Exercise requirements - The answer is to be an exact copy of the lines below running from the line with "Task: estimate the r2SCAN result for orthorhombic" down to the line with "velocity 241.0 K", both ends included, and nothing more.

--- START ---

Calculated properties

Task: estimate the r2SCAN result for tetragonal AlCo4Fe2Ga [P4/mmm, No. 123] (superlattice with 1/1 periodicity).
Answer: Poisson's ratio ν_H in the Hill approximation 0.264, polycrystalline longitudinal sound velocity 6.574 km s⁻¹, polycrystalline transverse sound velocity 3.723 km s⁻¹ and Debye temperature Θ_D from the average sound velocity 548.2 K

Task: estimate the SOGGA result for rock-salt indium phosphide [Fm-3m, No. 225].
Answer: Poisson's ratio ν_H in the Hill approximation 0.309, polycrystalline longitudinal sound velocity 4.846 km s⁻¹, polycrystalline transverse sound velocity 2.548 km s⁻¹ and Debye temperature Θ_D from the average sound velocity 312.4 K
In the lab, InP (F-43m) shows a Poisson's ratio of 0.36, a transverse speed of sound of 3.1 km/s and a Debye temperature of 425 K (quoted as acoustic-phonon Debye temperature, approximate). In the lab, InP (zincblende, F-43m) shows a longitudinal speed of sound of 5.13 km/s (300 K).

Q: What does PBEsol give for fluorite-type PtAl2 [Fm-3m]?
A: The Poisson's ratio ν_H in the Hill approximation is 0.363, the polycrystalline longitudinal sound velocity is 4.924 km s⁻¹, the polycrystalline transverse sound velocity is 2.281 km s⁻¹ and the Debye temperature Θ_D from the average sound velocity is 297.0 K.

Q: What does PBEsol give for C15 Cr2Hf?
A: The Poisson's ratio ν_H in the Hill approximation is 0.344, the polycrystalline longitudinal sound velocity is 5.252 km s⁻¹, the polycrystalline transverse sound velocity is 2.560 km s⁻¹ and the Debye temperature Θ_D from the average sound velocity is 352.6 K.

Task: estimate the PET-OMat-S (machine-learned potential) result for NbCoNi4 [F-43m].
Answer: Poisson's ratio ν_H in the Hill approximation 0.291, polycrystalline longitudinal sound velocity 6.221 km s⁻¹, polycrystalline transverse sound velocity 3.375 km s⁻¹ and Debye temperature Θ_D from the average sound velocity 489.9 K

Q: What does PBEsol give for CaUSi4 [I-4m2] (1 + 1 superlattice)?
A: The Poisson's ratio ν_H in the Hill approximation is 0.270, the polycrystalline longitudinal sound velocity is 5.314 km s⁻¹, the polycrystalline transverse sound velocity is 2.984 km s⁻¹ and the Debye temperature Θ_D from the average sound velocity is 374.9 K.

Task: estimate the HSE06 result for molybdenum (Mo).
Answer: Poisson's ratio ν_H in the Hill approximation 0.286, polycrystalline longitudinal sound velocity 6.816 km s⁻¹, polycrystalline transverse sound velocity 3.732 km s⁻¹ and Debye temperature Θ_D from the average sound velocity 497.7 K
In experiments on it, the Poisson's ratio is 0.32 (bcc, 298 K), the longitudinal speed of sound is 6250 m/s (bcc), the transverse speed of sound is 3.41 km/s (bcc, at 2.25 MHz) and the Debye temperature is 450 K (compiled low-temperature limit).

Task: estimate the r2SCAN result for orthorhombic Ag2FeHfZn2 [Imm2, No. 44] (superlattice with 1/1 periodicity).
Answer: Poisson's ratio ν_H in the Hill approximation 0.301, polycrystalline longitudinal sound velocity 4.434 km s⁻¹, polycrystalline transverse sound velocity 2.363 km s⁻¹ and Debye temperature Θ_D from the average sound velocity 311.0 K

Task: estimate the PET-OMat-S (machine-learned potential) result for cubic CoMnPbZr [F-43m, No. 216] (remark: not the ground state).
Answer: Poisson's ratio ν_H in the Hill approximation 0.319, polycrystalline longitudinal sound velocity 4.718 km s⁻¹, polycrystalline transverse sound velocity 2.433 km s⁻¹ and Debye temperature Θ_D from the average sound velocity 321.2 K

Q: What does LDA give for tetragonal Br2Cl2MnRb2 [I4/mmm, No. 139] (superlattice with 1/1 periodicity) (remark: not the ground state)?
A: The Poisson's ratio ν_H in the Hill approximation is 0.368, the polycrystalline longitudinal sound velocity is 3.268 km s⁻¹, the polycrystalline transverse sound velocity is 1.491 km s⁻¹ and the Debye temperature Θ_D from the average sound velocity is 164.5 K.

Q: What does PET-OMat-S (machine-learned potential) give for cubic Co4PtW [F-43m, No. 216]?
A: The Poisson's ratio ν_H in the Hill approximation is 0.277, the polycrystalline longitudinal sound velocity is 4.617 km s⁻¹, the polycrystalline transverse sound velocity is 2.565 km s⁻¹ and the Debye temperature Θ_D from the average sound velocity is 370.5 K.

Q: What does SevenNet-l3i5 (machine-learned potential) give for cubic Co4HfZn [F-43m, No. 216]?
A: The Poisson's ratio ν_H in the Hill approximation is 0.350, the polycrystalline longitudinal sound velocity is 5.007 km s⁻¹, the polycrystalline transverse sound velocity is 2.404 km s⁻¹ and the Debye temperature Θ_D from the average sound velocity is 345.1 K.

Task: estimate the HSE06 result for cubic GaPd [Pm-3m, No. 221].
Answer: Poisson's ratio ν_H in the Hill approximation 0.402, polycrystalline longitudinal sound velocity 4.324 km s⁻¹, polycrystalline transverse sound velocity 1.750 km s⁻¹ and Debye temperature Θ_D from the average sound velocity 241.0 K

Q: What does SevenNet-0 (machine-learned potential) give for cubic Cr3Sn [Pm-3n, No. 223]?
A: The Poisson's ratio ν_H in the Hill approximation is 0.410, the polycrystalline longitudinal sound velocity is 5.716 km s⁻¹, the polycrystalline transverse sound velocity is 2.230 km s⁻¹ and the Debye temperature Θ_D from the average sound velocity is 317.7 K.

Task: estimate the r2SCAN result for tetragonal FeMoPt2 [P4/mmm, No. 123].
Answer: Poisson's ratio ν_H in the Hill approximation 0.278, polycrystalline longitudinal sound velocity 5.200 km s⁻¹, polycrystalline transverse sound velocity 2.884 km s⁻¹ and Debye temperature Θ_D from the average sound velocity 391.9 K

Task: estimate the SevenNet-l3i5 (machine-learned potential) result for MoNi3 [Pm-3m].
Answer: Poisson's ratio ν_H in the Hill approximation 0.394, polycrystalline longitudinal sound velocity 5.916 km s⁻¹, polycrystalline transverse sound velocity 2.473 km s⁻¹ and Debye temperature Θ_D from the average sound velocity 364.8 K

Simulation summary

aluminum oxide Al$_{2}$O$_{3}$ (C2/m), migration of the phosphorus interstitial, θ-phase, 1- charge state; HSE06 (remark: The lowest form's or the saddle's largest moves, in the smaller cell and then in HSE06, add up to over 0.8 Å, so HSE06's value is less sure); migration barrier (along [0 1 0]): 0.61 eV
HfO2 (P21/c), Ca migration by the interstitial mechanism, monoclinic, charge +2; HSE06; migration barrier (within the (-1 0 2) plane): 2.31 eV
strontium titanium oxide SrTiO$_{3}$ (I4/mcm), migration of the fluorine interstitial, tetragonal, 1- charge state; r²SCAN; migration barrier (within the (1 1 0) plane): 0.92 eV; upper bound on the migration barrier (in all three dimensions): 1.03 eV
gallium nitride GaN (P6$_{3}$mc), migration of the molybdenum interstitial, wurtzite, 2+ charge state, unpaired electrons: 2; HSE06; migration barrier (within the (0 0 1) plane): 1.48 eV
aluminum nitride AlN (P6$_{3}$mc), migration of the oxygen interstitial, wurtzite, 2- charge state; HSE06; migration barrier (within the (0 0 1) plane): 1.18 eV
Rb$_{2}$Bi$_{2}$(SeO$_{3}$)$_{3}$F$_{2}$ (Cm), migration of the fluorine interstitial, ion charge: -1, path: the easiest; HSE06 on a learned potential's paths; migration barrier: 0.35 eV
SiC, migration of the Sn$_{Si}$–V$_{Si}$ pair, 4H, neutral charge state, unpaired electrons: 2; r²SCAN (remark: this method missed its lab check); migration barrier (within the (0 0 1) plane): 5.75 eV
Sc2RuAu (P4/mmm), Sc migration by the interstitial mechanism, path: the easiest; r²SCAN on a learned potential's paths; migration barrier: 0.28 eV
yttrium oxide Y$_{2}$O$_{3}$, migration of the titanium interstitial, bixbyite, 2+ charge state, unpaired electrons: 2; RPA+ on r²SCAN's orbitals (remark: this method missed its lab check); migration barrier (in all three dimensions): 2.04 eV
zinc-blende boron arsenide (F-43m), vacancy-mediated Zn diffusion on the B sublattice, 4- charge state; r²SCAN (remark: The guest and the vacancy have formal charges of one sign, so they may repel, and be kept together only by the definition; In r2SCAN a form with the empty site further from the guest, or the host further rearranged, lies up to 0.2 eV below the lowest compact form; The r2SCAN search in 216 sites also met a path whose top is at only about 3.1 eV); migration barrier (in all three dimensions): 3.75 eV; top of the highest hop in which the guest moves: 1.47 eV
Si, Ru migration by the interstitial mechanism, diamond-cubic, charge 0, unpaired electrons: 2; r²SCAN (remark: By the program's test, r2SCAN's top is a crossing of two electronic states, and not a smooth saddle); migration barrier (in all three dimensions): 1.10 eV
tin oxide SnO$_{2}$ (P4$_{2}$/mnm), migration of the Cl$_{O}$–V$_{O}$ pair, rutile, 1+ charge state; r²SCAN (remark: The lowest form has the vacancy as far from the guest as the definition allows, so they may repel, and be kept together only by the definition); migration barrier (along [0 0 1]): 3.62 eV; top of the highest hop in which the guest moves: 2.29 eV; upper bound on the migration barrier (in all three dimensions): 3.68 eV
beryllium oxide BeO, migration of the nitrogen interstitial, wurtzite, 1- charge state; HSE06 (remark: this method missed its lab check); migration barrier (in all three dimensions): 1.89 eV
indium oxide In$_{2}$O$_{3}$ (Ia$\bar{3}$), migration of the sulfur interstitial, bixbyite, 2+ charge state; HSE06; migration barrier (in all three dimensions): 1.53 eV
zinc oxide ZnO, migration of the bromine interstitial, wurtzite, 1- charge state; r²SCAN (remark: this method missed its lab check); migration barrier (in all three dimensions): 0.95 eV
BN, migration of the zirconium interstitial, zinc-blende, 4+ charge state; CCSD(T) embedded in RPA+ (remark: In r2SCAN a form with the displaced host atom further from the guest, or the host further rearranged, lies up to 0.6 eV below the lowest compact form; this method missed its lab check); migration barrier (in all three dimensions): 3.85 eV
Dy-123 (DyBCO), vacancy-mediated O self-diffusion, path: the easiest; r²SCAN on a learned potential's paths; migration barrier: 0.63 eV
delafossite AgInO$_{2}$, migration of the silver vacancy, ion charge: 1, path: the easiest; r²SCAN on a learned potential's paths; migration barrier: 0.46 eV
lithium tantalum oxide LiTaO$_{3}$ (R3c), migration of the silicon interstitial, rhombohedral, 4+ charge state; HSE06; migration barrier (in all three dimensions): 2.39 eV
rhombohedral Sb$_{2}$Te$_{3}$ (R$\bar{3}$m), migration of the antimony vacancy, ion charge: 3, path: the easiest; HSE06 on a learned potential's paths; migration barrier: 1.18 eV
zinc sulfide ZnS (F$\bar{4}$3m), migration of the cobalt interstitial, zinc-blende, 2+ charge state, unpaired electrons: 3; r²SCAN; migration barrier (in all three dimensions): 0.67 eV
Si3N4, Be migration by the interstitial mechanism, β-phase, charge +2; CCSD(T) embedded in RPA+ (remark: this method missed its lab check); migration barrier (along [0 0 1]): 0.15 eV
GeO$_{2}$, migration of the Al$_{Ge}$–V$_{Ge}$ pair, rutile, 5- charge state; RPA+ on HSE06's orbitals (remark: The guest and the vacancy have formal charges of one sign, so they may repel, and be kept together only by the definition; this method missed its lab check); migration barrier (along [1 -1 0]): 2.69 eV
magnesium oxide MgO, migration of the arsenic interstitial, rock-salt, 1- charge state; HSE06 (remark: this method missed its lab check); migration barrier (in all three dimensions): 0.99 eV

--- END ---

Exercise answer -
Task: estimate the r2SCAN result for orthorhombic Ag2FeHfZn2 [Imm2, No. 44] (superlattice with 1/1 periodicity).
Answer: Poisson's ratio ν_H in the Hill approximation 0.301, polycrystalline longitudinal sound velocity 4.434 km s⁻¹, polycrystalline transverse sound velocity 2.363 km s⁻¹ and Debye temperature Θ_D from the average sound velocity 311.0 K

Task: estimate the PET-OMat-S (machine-learned potential) result for cubic CoMnPbZr [F-43m, No. 216] (remark: not the ground state).
Answer: Poisson's ratio ν_H in the Hill approximation 0.319, polycrystalline longitudinal sound velocity 4.718 km s⁻¹, polycrystalline transverse sound velocity 2.433 km s⁻¹ and Debye temperature Θ_D from the average sound velocity 321.2 K

Q: What does LDA give for tetragonal Br2Cl2MnRb2 [I4/mmm, No. 139] (superlattice with 1/1 periodicity) (remark: not the ground state)?
A: The Poisson's ratio ν_H in the Hill approximation is 0.368, the polycrystalline longitudinal sound velocity is 3.268 km s⁻¹, the polycrystalline transverse sound velocity is 1.491 km s⁻¹ and the Debye temperature Θ_D from the average sound velocity is 164.5 K.

Q: What does PET-OMat-S (machine-learned potential) give for cubic Co4PtW [F-43m, No. 216]?
A: The Poisson's ratio ν_H in the Hill approximation is 0.277, the polycrystalline longitudinal sound velocity is 4.617 km s⁻¹, the polycrystalline transverse sound velocity is 2.565 km s⁻¹ and the Debye temperature Θ_D from the average sound velocity is 370.5 K.

Q: What does SevenNet-l3i5 (machine-learned potential) give for cubic Co4HfZn [F-43m, No. 216]?
A: The Poisson's ratio ν_H in the Hill approximation is 0.350, the polycrystalline longitudinal sound velocity is 5.007 km s⁻¹, the polycrystalline transverse sound velocity is 2.404 km s⁻¹ and the Debye temperature Θ_D from the average sound velocity is 345.1 K.

Task: estimate the HSE06 result for cubic GaPd [Pm-3m, No. 221].
Answer: Poisson's ratio ν_H in the Hill approximation 0.402, polycrystalline longitudinal sound velocity 4.324 km s⁻¹, polycrystalline transverse sound velocity 1.750 km s⁻¹ and Debye temperature Θ_D from the average sound velocity 241.0 K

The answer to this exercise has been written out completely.